According to him, the campaign, which will last for the whole year, aims to increase the number of Tanzanians who invest in the country and remove the notion that a person who invests should be a foreigner with a lot of money.

“The government continues to implement various strategies to motivate, attract, and promote economic activities in the country, while the goal is to increase capital and modern technology,” he said during a media briefing.

He said that promoting the economy means that activities are increasing and expanding.

“This means jobs are increasing and taxes are increasing, reducing the import of goods from the country, which will reduce the use of foreign currency by increasing production in the country through industrial investment,” he said.

Speaking about the investment campaign that is taking place this year, he said that it aims to give special inspiration to Tanzanians to grab investment opportunities available in the country.

“This first month is special for raising awareness through the media.

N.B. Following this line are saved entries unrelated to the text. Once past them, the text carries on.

| formula | symmetry | method | result |
|---|---|---|---|
| CeAuIn | #189 | DFT (r2SCAN) | bulk modulus 78 GPa |
| MnTi4S8 | #12 | DFT (r2SCAN) | mean Bader charge (Mn) 1.32 e; mean Bader charge (Ti) 1.80 e; mean Bader charge (S) -1.06 e |
| Cs2ReBr4Cl2 | #12 | r2SCAN+rVV10 | nearest neighbours (Re–Cl) 2.37 Å; nearest neighbours (Re–Br) 2.52 Å; nearest neighbours (Cs–Br) 3.65 Å |
| Zn4Ta2O9 | #2 | DFT (r2SCAN) | electron mass (at 16° from the normal to the ab plane) 1.5 m_e; electron mass (at 18° from a) 7.6 m_e; electron mass (at 8° from the normal to the ac plane) 23 m_e |
| Na2InAsTe4 | #10 | r2SCAN+rVV10 | quadrupole coupling size (As) 11.0 MHz; highest NQR line (As) 5.67 MHz |
| MgAg7Al4 | #164 | DFT (r2SCAN) | reflectance (450 nm) 65 %; reflectance (550 nm) 63 %; reflectance (633 nm) 61 %; reflectance (650 nm) 60 % |
| Sc5NS4 | #139 | DFT (r2SCAN) | daylight through a 10 nm film 70 %; width of hyperbolic range 0.26 eV; mean interband ε2 from 800 to 2500 nm 9.0 |
| C11H16ClN5O2 | #9 | r2SCAN+rVV10 shifted to the HSE06 gap | refractive index at 589 nm (along b) 1.67; refractive index at 589 nm (at 6° from c) 1.70; refractive index at 589 nm (nearly perpendicular to the bc plane) 1.84 |
| Ti4RhC2S | #187 | DFT (r2SCAN) | nearest neighbours (Ti–C) 2.14 Å; nearest neighbours (Ti–S) 2.48 Å; nearest neighbours (Ti–Rh) 2.67 Å |
| ScCrZn4 | #216 | DFT (r2SCAN) | magnetisation 0.38 T; spin polarisation at Fermi level -83 % |
| face-centered cubic potassium | - | DFT (r2SCAN) | electrons per atom (filled shells, K 3p) 6.0; band centre from the Fermi level (filled shells, K 3p) -16.33 eV |
| La2UN4 | #55 | DFT (r2SCAN) | elastic constant (C44) 88.7 GPa; elastic constant (C55) 35.9 GPa; elastic constant (C66) 71.9 GPa |
| CaNi2Zn3 | P6/mmm | DFT (r2SCAN) | colour CIELAB (L*) 79; colour CIELAB (a*) 2; colour CIELAB (b*) 4; colour CIELAB (C*) 4 |
| Nd6Si4S17 | #2 | DFT (r2SCAN) | distance to the next valence band 0.00 eV |
| Rb2Li2HfTe4 | C222 | r2SCAN + SOC | r2SCAN gap with the coupling 2.05 eV |
| KGaPaBr6 | #163 | r2SCAN+rVV10 | mean Bader charge (K) 0.86 e; mean Bader charge (Ga) 0.70 e; mean Bader charge (Pa) 2.32 e; mean Bader charge (Br) -0.65 e |
| Sr3Pt3Bi4 | #220 | r2SCAN+rVV10 | computed band gap with spin-orbit coupling 0.00 eV |
| Sc2AgGa3 | #25 | DFT (r2SCAN) | energy of formation -0.6 eV/atom |
| RbNaTiO3 | #15 | DFT (r2SCAN) | quadrupole coupling size (Na) 2.10 MHz; highest NQR line (Na) 1.05 MHz; field gradient Vzz (Ti) -1.92 ×10²¹ V/m²; field gradient's asymmetry (Ti) 0.75; quadrupole coupling size (Ti) 11.5 MHz; highest NQR line (Ti) 2.31 MHz |
| Ba2CeNbO6 | C2/m | r2SCAN+U shifted to the HSE06 gap | refractive index at long wavelengths 2.03; electronic permittivity 4.13; refractive index at 589 nm 2.09; birefringence at long wavelengths 0.018; birefringence at 589 nm 0.033; onset of direct absorption at 1 per μm 4.41 eV |
| Cu2InAlS4 | #82 | DFT (r2SCAN) | hole mass (in the ab plane) 1.6 m_e; hole mass (along c) 1.3 m_e |
| MgW4O12 | #1 | r2SCAN+U | electron mass (at 20° from [1−10]) 0.62 m_e; electron mass (at 23° from [110]) 1.4 m_e; electron mass (along c) 32 m_e |
| BaIr2SnSb | #11 | DFT (r2SCAN) | resistivity times mean free path along worst axis 39.9 ×10⁻¹⁶ Ω m² |
| C16H12N4S2 | #2 | r2SCAN+rVV10 shifted to the HSE06 gap | computed onset above band gap 0.14 eV; onset of direct absorption at 10 per μm 3.31 eV; direct absorption at 589 nm 0.00 per μm; efficiency of an ideal solar cell 0.5 μm thick by direct absorption 6.1 % |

After that, it will continue throughout the country and conclude with the national investment conference that will be held in November this year,” said Prof Mkumbo.

He said the campaign will focus on seven areas, including providing investment education to Tanzanians to remove the concept that investments are for foreigners.

“We will also explain the procedures for registering investment projects through TIC, and we will explain the various tax and non-tax incentives offered to local and foreign investors when they register projects through the agency,” said Prof Mkumbo.

Giving an example of specific benefits that Tanzanians will get if they order investment facilities through TIC, he said that if you order a car with a cooling system for selling vegetables and fruits and you register through TIC, then you will get a 100 percent customs tax exemption.

“If you are building your hotel, internal equipment such as furniture is exempted by 100 percent. These opportunities are also available to Tanzanians,” he said.

He said the government aims to have 45 percent of all registered projects in the country owned by Tanzanians, 29 percent by foreign investors, and 26 percent by joint ventures.

“This means that about 73 percent or more of the projects registered in the country are owned by Tanzanians and joint ventures,” he said.

Contacted, a business and economic analyst, Oscar Mkude, said that when this goal is set, it is good to ensure that the projects that are registered are then implemented 100 percent.

“Some decades ago, a person who finished college could spend six months looking for a job, but now, up to nine years later, they are on the street, and these projects should show us the results,” said Mr Mkude.